Movie release date anniversary Tweets have spawned a cottage industry of nostalgia blogs to mark the occasion and I am definitely here for them. If it happens be one of the many classics that my old man took me and my brother to see, like AIRPLANE!, then I'll shoot pops a text with a quote from the movie and we'll go back and forth for a bit and have a laugh. So as silly as marking a 35th for, say, THE GOONIES might seem, texting my father during Q'tine to reminisce about seeing it has been a nice little respite from the mayhem that is planet Earth right now.
Two years after ANIMAL HOUSE revolutionized American comedies, the Zucker-Abrahams-Zucker team came along and perfected the spoof genre with AIRPLANE!. After inadvertently recording the 1957 airplane drama ZERO HOUR! while searching for material, the comedy team bought the rights in order to parody the movie about a traumatized pilot who must take over as captain when the crew falls sick. After a decade of disaster films that got increasingly worse, the timing couldn't have been any better to goof on the genre. And ZAZ fucking nailed it.
Mentally-scarred war pilot-turned-taxi driver Ted Striker (Robert Hays), who got his crew killed during a mission, reluctantly boards an LA-to-CHI flight in hopes of reconciling with his long-time paramour Elaine (Julie Hagerty) who is a stewardess on the flight. After the airline meal gets the crew sick, Ted has to take over the cockpit despite not even looking at a plane since the war. What ensues is arguably the funniest 87 minutes ever put to film. I laughed my ass of when I saw it at 8 years old and I just laughed my ass off again 40 years later. Hays and Hagerty deserve full props for their feature film debuts because they're the glue of the movie and add an ironic gravitas to their scenes.

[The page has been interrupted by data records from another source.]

crystal	symmetry	case	theory	remark	result
Ti3C2Cl2/phosphorene monolayer contact	-	-	ML-r²SCAN+rVV10 with HSE06 band edges	this method failed a lab check	φBn 0.72 eV
I-42d CuAlS2(110) on F-43m GaN(110)	-	-	ML-r²SCAN+rVV10 with HSE06 band edges	-	valence band discontinuity ΔEv (positive if higher in the film) 0.97 eV
Al2VO(GaO3)2	R32	-	ML-r²SCAN+U and HSE06	-	static dielectric constant 6.30
pseudobrookite Fe2TiO5	-	Dy on Fe's site, in the growth that favours it most	ML-r²SCAN with HSE06 band edges	further charges may be stable	defect formation energy E^f for a mid-gap Fermi level 1.57 eV
baghdadite (Ca3ZrSi2O9)	-	Nb_Zr center	ML-hybrid DFT (HSE06)	further charges may be stable	charge-state transition level (+/0) referenced to the VBM 3.86 eV
amorphous Zr58Nb15Ti27	-	-	ML-DFT (r2SCAN)	a learned potential made the glass	volumetric mass density 6.34 g/cm^3
PtTe/InSe monolayer contact	-	-	ML-r²SCAN+rVV10	-	ideal work of separation (unrelaxed) 0.31 J m⁻²
TaAl12	P63/m	-	ML-DFT (r2SCAN)	-	predicted band gap 0.00 eV
strontium sulfate	Pnma	Mg_O center, Δμ at the growth limit of lowest defect ΔHf	ML-r²SCAN with HSE06 band edges	further charges may be stable	defect formation energy E^f for a mid-gap Fermi level 4.07 eV
Tl (10-10) contact on LiNbO2 (0001)	-	-	ML-r²SCAN+rVV10 with HSE06 band edges	this method failed a lab check	φBn 2.09 eV
non-crystalline Te77Se11Ge7As5	-	-	ML-hybrid DFT (HSE06)	a learned potential made the glass	predicted Eg excluding tail states 1.27 eV
vanadium tungsten carbide (VW2C3)	P63/mmc	-	ML-r²SCAN, from the Fermi surface	-	mean plasma energy ħω_p 3.80 eV
Ca2In/AlN (000-1)	-	-	ML-r²SCAN with HSE06 band edges	this method failed a lab check	φBn 2.44 eV
Sb2TeSe2 (0001) covered by SiC (110) [F-43m]	-	-	ML-r²SCAN+rVV10	this method failed a lab check	work of separation W_sep 0.60 J m⁻²
MgNbIrCu intermetallic	F-43m	-	ML-DFT (r2SCAN)	-	predicted band gap 0.00 eV
nickel platinum oxide (NiPtO2)	Pmna	-	ML-DFT (r2SCAN)	-	effective hole mass 0.93 m0
amorphous Si42S51Se7	-	-	ML-r²SCAN+rVV10	a learned potential made the glass	per-atom formation energy -0.46 eV atom⁻¹
Ge9Se16F4	P1	at 300 K	ML-r²SCAN+rVV10	-	isotopically pure lattice thermal conductivity 0.94 W/(m K)
LiYVWO6(001) slab	P42/n	from the bulk band edges	ML-r²SCAN+U	-	ionization potential (IP) 3.46 eV
AlGe2N3	Cc	-	ML-DFT (r2SCAN)	-	ΔHf -0.49 eV atom⁻¹
Cs3YF6	P21/c	F vacancy	ML-r²SCAN with HSE06 band edges	further charges may be stable	charge-state transition level (+/0) referenced to the VBM 6.72 eV
Mo2N/α-Ga2O3 (11-20)	-	-	ML-DFT (r2SCAN)	-	interface energy 0.21 J m⁻²
Cs2(SH)I	P21/m	-	ML-r²SCAN+rVV10	-	electron effective mass 0.43 m0
Ba2Y2Ni3SnSe10	P-1	-	ML-hybrid DFT (HSE06)	-	high-frequency dielectric constant 7.53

Task: estimate the ML-r2SCAN with HSE06 band edges result for interstitial H in HgCdO2 (R-3m) (remark: further charges may be stable).
Answer: (+1/0) charge transition level above the VBM 1.81 eV

Task: estimate the ML-hybrid DFT (HSE06) result for an iridium-on-zinc substitution in Zn3Te2Se (Cc) (remark: further charges may be stable).
Answer: (+1/0) charge transition level above the VBM 0.39 eV

Task: estimate the ML-hybrid DFT (HSE06) result for an antimony-on-germanium substitution in CsGeTaS5 (P-1) (remark: further charges may be stable).
Answer: (+1/0) charge transition level above the VBM 1.28 eV

Q: What does ML-hybrid DFT (HSE06) give for Li on P's site in LiPSe2 (Cc) (remark: further charges may be stable)?
A: The (+1/0) charge transition level above the VBM is 0.40 eV.

Task: estimate the ML-DD-RSH-CAM result for scandium on the lanthanum site in ScLa3O6 (Cmc21) (remark: further charges may be stable).
Answer: (+1/0) charge transition level above the VBM 1.70 eV

Q: What does ML-hybrid DFT (HSE06) give for a vacant beryllium site in BeBa32Te30O4 (P2) (remark: further charges may be stable)?
A: The (+1/0) charge transition level above the VBM is 0.40 eV.

Task: estimate the ML-DD-RSH-CAM result for a vacant sulfur site in Ir2GaBiS6 (P21/m) (remark: further charges may be stable).
Answer: (+1/0) charge transition level above the VBM 0.17 eV

Q: What does ML-DD-RSH-CAM give for nitrogen on the indium site in Al7InN8 (Cm) (remark: further charges may be stable)?
A: The (+1/0) charge transition level above the VBM is 2.75 eV.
Cd₂GeP₄ (Pnma), substitutional O on the P site (O_{P}) by ML-r2SCAN with HSE06 band edges (remark: further charges may be stable) → transition level above valence band (0/-1) 0.76 eV
tetragonal CuGaS₂(101) deposited on cubic BP(110) by ML-r2SCAN+rVV10 with HSE06 band edges → valence offset (film less substrate) -0.34 eV
Ti3V2Hf (P4/mmm) by ML-r2SCAN meta-GGA → predicted band gap 0.00 eV
ScY₃K₄S₈ (P1̄) by ML-HSE06 hybrid DFT → predicted band gap 3.21 eV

Neural-network predictions for known or invented materials (not simulated directly)

Crystal  Symmetry  Method  ε(0)
Na<sub>2</sub>PtO<sub>3</sub>  Pa-3  ML-r²SCAN  8.7
Mg2V7Pb2O21  I4/m  ML-r2SCAN+U  18.6
Al(OH)<sub>2</sub>Cl·2H<sub>2</sub>O  C2/c  ML-HSE06  5.04
Cd(BF<sub>4</sub>)<sub>2</sub>  C2/c  ML-r²SCAN  4.27
BaCuP<sub>2</sub>O<sub>7</sub>  P-1  ML-r2SCAN+U and HSE06  8.0
La<sub>2</sub>SiO<sub>4</sub>Se  Pbcm  ML-r²SCAN  21.5
Y<sub>2</sub>TaTi<sub>2</sub>CrO<sub>10</sub>  P-1  ML-r²SCAN  21.9
Cs<sub>2</sub>CoPt<sub>2</sub>Se<sub>4</sub>  Fmmm  ML-r2SCAN and r2SCAN+rVV10  9.5
Pd2CoTeO6  C2/c  ML-r2SCAN+U and PBEsol+U  16.8
Sr2BeO3  Cmc21  ML-r²SCAN  12.1
SrIrTeO<sub>6</sub>  P312  ML-r2SCAN and HSE06  9.4
TaNiGa  F-43m  ML-r²SCAN  31.1
RbLiBeF<sub>4</sub>  Pnma  ML-r²SCAN  5.80
Y<sub>3</sub>NbO<sub>7</sub>  P312  ML-r²SCAN  31.5
Ag<sub>2</sub>S  I4<sub>1</sub>32  ML-PBEsol+U  15.3
Ca<sub>2</sub>NiPaO<sub>6</sub>  C2/m  ML-r2SCAN+U and HSE06  19.6
rock-salt KF  -  ML-r2SCAN0  5.29
Ba<sub>2</sub>IrF<sub>8</sub>  C2/m  ML-r²SCAN  6.8
Y<sub>2</sub>Mg<sub>3</sub>W<sub>2</sub>O<sub>12</sub>  I4<sub>1</sub>/acd  ML-r2SCAN, with HSE06's ε∞  16.2
HoAlO3  R-3c  ML-r²SCAN  27.4
SrWN<sub>3</sub>  P1  ML-r²SCAN  17.8
CuMn2(AsO4)2  P-1  ML-r2SCAN+U and HSE06  7.9
Mg<sub>6</sub>In<sub>3</sub>AsP<sub>2</sub>N<sub>12</sub>  C2/c  ML-r²SCAN  13.8
Ca<sub>3</sub>Ga<sub>2</sub>O<sub>6</sub>  P2<sub>1</sub>  ML-HSE06  11.7
BaCaCrF<sub>7</sub>  P2/c  ML-r2SCAN+U and HSE06  8.4
Pb<sub>2</sub>MnSi<sub>2</sub>O<sub>7</sub>  P-42<sub>1</sub>m  ML-r2SCAN+U and HSE06  15.0
CuScW<sub>2</sub>O<sub>8</sub>  C2/c  ML-r2SCAN and r2SCAN+rVV10  19.3
SrCa<sub>2</sub>P<sub>2</sub>  P-3m1  ML-r2SCAN and r2SCAN+rVV10  12.9
SrBiO<sub>3</sub>  R3  ML-r²SCAN  19.3
YAlSe3  Pnma  ML-r2SCAN+rVV10  17.1
SrHo<sub>2</sub>NiO<sub>5</sub>  Immm  ML-r2SCAN+U, with HSE06's ε∞  26.9
Sr2MgSi2O7  P-421m  ML-PBEsol+U  8.2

AIRPLANE! effortlessly, and sometimes slyly, drops sight gags, fourth wall breaking, slapstick, puns, and old jokes into new situations ("I gave at the office" from Joe Isuzu as a Hare Kirshna never gets old). But it also finds humor in dark places and makes light of what we now think of as taboo topics: suicide, addiction, PTSD, pedophilia, alcoholism. That's a tight comedy rope to walk with no net but the creators Wallenda'd it. I also find new things almost every time I watch it again, like realizing that Jimmie Walker is the guy fixing the windshield wipers and closing the airplane hood at the begining.
Maybe the biggest miracle AIRPLANE! pulled off was making Kareem seem like a cool guy with a fun personality. The spoofs of JAWS, SATURDAY NIGHT FEVER, and FROM HERE TO ETERNITY are all perfect. I still imitate Elaine and the stabbing victim every time I'm on the dance floor and "Stayin' Alive" comes on.
If you have need a bunch of laughs tonight, fire up AIRPLANE! on Netflix. You will not be disappointed.